What is needed: Give every line below again, exactly as it appears.

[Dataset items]
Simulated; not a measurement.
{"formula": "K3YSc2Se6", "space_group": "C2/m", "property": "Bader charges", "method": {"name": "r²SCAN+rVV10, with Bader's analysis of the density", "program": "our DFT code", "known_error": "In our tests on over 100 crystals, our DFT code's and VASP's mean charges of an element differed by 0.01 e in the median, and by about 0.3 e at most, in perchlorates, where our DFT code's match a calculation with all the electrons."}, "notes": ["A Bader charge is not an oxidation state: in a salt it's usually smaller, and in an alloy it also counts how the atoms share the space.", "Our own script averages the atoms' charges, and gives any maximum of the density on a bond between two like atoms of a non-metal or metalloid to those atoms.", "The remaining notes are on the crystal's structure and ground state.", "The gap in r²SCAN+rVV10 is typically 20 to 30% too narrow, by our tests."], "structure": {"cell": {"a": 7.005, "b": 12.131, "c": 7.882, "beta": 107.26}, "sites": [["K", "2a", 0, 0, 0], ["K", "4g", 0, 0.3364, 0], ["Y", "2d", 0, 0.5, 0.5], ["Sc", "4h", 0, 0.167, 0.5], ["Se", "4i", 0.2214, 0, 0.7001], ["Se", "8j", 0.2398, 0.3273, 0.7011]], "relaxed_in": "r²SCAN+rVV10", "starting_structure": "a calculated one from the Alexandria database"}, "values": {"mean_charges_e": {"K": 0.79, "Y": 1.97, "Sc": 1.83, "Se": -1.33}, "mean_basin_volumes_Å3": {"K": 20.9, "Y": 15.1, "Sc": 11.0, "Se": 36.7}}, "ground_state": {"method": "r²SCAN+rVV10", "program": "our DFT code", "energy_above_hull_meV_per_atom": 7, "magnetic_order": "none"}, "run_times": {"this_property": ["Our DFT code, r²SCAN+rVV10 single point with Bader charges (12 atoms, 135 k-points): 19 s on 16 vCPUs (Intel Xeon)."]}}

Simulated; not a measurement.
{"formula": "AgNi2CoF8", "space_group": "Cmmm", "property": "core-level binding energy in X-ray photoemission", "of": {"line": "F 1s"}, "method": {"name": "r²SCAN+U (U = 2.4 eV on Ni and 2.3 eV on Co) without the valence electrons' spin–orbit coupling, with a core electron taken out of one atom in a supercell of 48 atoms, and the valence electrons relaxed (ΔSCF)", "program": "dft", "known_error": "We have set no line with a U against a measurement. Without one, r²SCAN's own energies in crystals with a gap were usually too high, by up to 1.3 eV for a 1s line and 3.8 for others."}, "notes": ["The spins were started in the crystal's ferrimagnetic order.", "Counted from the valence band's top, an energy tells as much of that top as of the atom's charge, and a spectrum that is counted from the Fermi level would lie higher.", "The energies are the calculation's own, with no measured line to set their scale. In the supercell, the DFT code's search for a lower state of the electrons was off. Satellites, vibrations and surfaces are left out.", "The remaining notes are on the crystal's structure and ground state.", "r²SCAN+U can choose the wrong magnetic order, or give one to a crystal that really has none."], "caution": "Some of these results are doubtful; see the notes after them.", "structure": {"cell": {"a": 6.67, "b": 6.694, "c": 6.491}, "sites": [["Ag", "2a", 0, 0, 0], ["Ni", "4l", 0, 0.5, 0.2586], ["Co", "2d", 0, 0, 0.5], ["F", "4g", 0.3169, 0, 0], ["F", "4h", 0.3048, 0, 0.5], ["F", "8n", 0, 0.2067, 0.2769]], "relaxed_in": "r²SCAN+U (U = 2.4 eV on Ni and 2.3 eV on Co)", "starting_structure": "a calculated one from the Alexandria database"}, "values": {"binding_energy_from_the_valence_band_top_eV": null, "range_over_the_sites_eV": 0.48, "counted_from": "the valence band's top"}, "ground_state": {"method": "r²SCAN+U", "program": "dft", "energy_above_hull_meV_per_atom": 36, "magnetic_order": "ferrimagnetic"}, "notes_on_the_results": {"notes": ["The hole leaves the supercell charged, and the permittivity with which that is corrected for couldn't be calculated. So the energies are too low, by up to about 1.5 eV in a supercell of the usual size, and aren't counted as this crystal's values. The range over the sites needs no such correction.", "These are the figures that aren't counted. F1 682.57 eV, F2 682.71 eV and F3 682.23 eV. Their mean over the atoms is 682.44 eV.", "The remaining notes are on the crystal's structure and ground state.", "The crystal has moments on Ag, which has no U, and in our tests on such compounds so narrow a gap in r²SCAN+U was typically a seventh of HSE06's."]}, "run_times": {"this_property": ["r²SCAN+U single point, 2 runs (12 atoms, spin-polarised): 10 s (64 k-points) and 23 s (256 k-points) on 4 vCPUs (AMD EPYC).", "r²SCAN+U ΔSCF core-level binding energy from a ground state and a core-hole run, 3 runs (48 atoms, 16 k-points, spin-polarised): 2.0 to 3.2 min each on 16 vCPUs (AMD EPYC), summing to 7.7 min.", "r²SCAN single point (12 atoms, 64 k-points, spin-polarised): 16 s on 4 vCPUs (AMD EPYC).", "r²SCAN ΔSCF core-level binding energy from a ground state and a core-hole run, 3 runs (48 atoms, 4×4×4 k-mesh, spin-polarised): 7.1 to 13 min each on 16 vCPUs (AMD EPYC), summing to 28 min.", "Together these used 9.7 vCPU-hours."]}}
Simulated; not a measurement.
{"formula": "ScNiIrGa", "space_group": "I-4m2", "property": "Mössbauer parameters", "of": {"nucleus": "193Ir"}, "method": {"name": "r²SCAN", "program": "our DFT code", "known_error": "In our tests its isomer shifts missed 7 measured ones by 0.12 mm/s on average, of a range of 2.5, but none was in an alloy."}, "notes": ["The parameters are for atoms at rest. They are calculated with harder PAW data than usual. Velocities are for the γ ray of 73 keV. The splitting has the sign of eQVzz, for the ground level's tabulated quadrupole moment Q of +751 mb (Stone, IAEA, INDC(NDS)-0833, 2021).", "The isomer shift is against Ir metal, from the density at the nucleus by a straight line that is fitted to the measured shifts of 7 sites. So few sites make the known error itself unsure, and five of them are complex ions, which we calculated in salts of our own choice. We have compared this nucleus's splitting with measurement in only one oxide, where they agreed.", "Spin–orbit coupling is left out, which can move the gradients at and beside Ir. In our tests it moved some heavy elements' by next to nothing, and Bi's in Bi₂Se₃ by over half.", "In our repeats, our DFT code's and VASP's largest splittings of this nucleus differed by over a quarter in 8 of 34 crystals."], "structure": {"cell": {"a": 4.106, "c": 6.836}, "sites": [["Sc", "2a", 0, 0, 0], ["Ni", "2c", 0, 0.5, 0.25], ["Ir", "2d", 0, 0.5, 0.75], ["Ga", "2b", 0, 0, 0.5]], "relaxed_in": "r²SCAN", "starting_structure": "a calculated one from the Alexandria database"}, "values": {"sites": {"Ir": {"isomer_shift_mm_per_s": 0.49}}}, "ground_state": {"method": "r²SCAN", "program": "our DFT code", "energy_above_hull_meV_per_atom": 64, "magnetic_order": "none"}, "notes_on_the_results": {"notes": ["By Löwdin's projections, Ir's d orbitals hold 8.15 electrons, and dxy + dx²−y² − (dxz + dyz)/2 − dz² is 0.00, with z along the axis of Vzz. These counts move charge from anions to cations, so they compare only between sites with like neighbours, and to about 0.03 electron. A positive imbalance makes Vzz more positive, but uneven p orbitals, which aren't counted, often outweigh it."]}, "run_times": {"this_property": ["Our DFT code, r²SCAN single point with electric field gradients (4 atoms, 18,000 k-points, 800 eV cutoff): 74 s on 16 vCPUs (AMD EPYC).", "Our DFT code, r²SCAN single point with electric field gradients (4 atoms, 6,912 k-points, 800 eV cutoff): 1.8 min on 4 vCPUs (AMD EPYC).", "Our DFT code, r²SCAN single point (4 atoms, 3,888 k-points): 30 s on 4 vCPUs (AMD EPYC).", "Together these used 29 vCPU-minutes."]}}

Response:
Simulated; not a measurement.
{"formula": "K3YSc2Se6", "space_group": "C2/m", "property": "Bader charges", "method": {"name": "r²SCAN+rVV10, with Bader's analysis of the density", "program": "our DFT code", "known_error": "In our tests on over 100 crystals, our DFT code's and VASP's mean charges of an element differed by 0.01 e in the median, and by about 0.3 e at most, in perchlorates, where our DFT code's match a calculation with all the electrons."}, "notes": ["A Bader charge is not an oxidation state: in a salt it's usually smaller, and in an alloy it also counts how the atoms share the space.", "Our own script averages the atoms' charges, and gives any maximum of the density on a bond between two like atoms of a non-metal or metalloid to those atoms.", "The remaining notes are on the crystal's structure and ground state.", "The gap in r²SCAN+rVV10 is typically 20 to 30% too narrow, by our tests."], "structure": {"cell": {"a": 7.005, "b": 12.131, "c": 7.882, "beta": 107.26}, "sites": [["K", "2a", 0, 0, 0], ["K", "4g", 0, 0.3364, 0], ["Y", "2d", 0, 0.5, 0.5], ["Sc", "4h", 0, 0.167, 0.5], ["Se", "4i", 0.2214, 0, 0.7001], ["Se", "8j", 0.2398, 0.3273, 0.7011]], "relaxed_in": "r²SCAN+rVV10", "starting_structure": "a calculated one from the Alexandria database"}, "values": {"mean_charges_e": {"K": 0.79, "Y": 1.97, "Sc": 1.83, "Se": -1.33}, "mean_basin_volumes_Å3": {"K": 20.9, "Y": 15.1, "Sc": 11.0, "Se": 36.7}}, "ground_state": {"method": "r²SCAN+rVV10", "program": "our DFT code", "energy_above_hull_meV_per_atom": 7, "magnetic_order": "none"}, "run_times": {"this_property": ["Our DFT code, r²SCAN+rVV10 single point with Bader charges (12 atoms, 135 k-points): 19 s on 16 vCPUs (Intel Xeon)."]}}

Simulated; not a measurement.
{"formula": "AgNi2CoF8", "space_group": "Cmmm", "property": "core-level binding energy in X-ray photoemission", "of": {"line": "F 1s"}, "method": {"name": "r²SCAN+U (U = 2.4 eV on Ni and 2.3 eV on Co) without the valence electrons' spin–orbit coupling, with a core electron taken out of one atom in a supercell of 48 atoms, and the valence electrons relaxed (ΔSCF)", "program": "dft", "known_error": "We have set no line with a U against a measurement. Without one, r²SCAN's own energies in crystals with a gap were usually too high, by up to 1.3 eV for a 1s line and 3.8 for others."}, "notes": ["The spins were started in the crystal's ferrimagnetic order.", "Counted from the valence band's top, an energy tells as much of that top as of the atom's charge, and a spectrum that is counted from the Fermi level would lie higher.", "The energies are the calculation's own, with no measured line to set their scale. In the supercell, the DFT code's search for a lower state of the electrons was off. Satellites, vibrations and surfaces are left out.", "The remaining notes are on the crystal's structure and ground state.", "r²SCAN+U can choose the wrong magnetic order, or give one to a crystal that really has none."], "caution": "Some of these results are doubtful; see the notes after them.", "structure": {"cell": {"a": 6.67, "b": 6.694, "c": 6.491}, "sites": [["Ag", "2a", 0, 0, 0], ["Ni", "4l", 0, 0.5, 0.2586], ["Co", "2d", 0, 0, 0.5], ["F", "4g", 0.3169, 0, 0], ["F", "4h", 0.3048, 0, 0.5], ["F", "8n", 0, 0.2067, 0.2769]], "relaxed_in": "r²SCAN+U (U = 2.4 eV on Ni and 2.3 eV on Co)", "starting_structure": "a calculated one from the Alexandria database"}, "values": {"binding_energy_from_the_valence_band_top_eV": null, "range_over_the_sites_eV": 0.48, "counted_from": "the valence band's top"}, "ground_state": {"method": "r²SCAN+U", "program": "dft", "energy_above_hull_meV_per_atom": 36, "magnetic_order": "ferrimagnetic"}, "notes_on_the_results": {"notes": ["The hole leaves the supercell charged, and the permittivity with which that is corrected for couldn't be calculated. So the energies are too low, by up to about 1.5 eV in a supercell of the usual size, and aren't counted as this crystal's values. The range over the sites needs no such correction.", "These are the figures that aren't counted. F1 682.57 eV, F2 682.71 eV and F3 682.23 eV. Their mean over the atoms is 682.44 eV.", "The remaining notes are on the crystal's structure and ground state.", "The crystal has moments on Ag, which has no U, and in our tests on such compounds so narrow a gap in r²SCAN+U was typically a seventh of HSE06's."]}, "run_times": {"this_property": ["r²SCAN+U single point, 2 runs (12 atoms, spin-polarised): 10 s (64 k-points) and 23 s (256 k-points) on 4 vCPUs (AMD EPYC).", "r²SCAN+U ΔSCF core-level binding energy from a ground state and a core-hole run, 3 runs (48 atoms, 16 k-points, spin-polarised): 2.0 to 3.2 min each on 16 vCPUs (AMD EPYC), summing to 7.7 min.", "r²SCAN single point (12 atoms, 64 k-points, spin-polarised): 16 s on 4 vCPUs (AMD EPYC).", "r²SCAN ΔSCF core-level binding energy from a ground state and a core-hole run, 3 runs (48 atoms, 4×4×4 k-mesh, spin-polarised): 7.1 to 13 min each on 16 vCPUs (AMD EPYC), summing to 28 min.", "Together these used 9.7 vCPU-hours."]}}
Simulated; not a measurement.
{"formula": "ScNiIrGa", "space_group": "I-4m2", "property": "Mössbauer parameters", "of": {"nucleus": "193Ir"}, "method": {"name": "r²SCAN", "program": "our DFT code", "known_error": "In our tests its isomer shifts missed 7 measured ones by 0.12 mm/s on average, of a range of 2.5, but none was in an alloy."}, "notes": ["The parameters are for atoms at rest. They are calculated with harder PAW data than usual. Velocities are for the γ ray of 73 keV. The splitting has the sign of eQVzz, for the ground level's tabulated quadrupole moment Q of +751 mb (Stone, IAEA, INDC(NDS)-0833, 2021).", "The isomer shift is against Ir metal, from the density at the nucleus by a straight line that is fitted to the measured shifts of 7 sites. So few sites make the known error itself unsure, and five of them are complex ions, which we calculated in salts of our own choice. We have compared this nucleus's splitting with measurement in only one oxide, where they agreed.", "Spin–orbit coupling is left out, which can move the gradients at and beside Ir. In our tests it moved some heavy elements' by next to nothing, and Bi's in Bi₂Se₃ by over half.", "In our repeats, our DFT code's and VASP's largest splittings of this nucleus differed by over a quarter in 8 of 34 crystals."], "structure": {"cell": {"a": 4.106, "c": 6.836}, "sites": [["Sc", "2a", 0, 0, 0], ["Ni", "2c", 0, 0.5, 0.25], ["Ir", "2d", 0, 0.5, 0.75], ["Ga", "2b", 0, 0, 0.5]], "relaxed_in": "r²SCAN", "starting_structure": "a calculated one from the Alexandria database"}, "values": {"sites": {"Ir": {"isomer_shift_mm_per_s": 0.49}}}, "ground_state": {"method": "r²SCAN", "program": "our DFT code", "energy_above_hull_meV_per_atom": 64, "magnetic_order": "none"}, "notes_on_the_results": {"notes": ["By Löwdin's projections, Ir's d orbitals hold 8.15 electrons, and dxy + dx²−y² − (dxz + dyz)/2 − dz² is 0.00, with z along the axis of Vzz. These counts move charge from anions to cations, so they compare only between sites with like neighbours, and to about 0.03 electron. A positive imbalance makes Vzz more positive, but uneven p orbitals, which aren't counted, often outweigh it."]}, "run_times": {"this_property": ["Our DFT code, r²SCAN single point with electric field gradients (4 atoms, 18,000 k-points, 800 eV cutoff): 74 s on 16 vCPUs (AMD EPYC).", "Our DFT code, r²SCAN single point with electric field gradients (4 atoms, 6,912 k-points, 800 eV cutoff): 1.8 min on 4 vCPUs (AMD EPYC).", "Our DFT code, r²SCAN single point (4 atoms, 3,888 k-points): 30 s on 4 vCPUs (AMD EPYC).", "Together these used 29 vCPU-minutes."]}}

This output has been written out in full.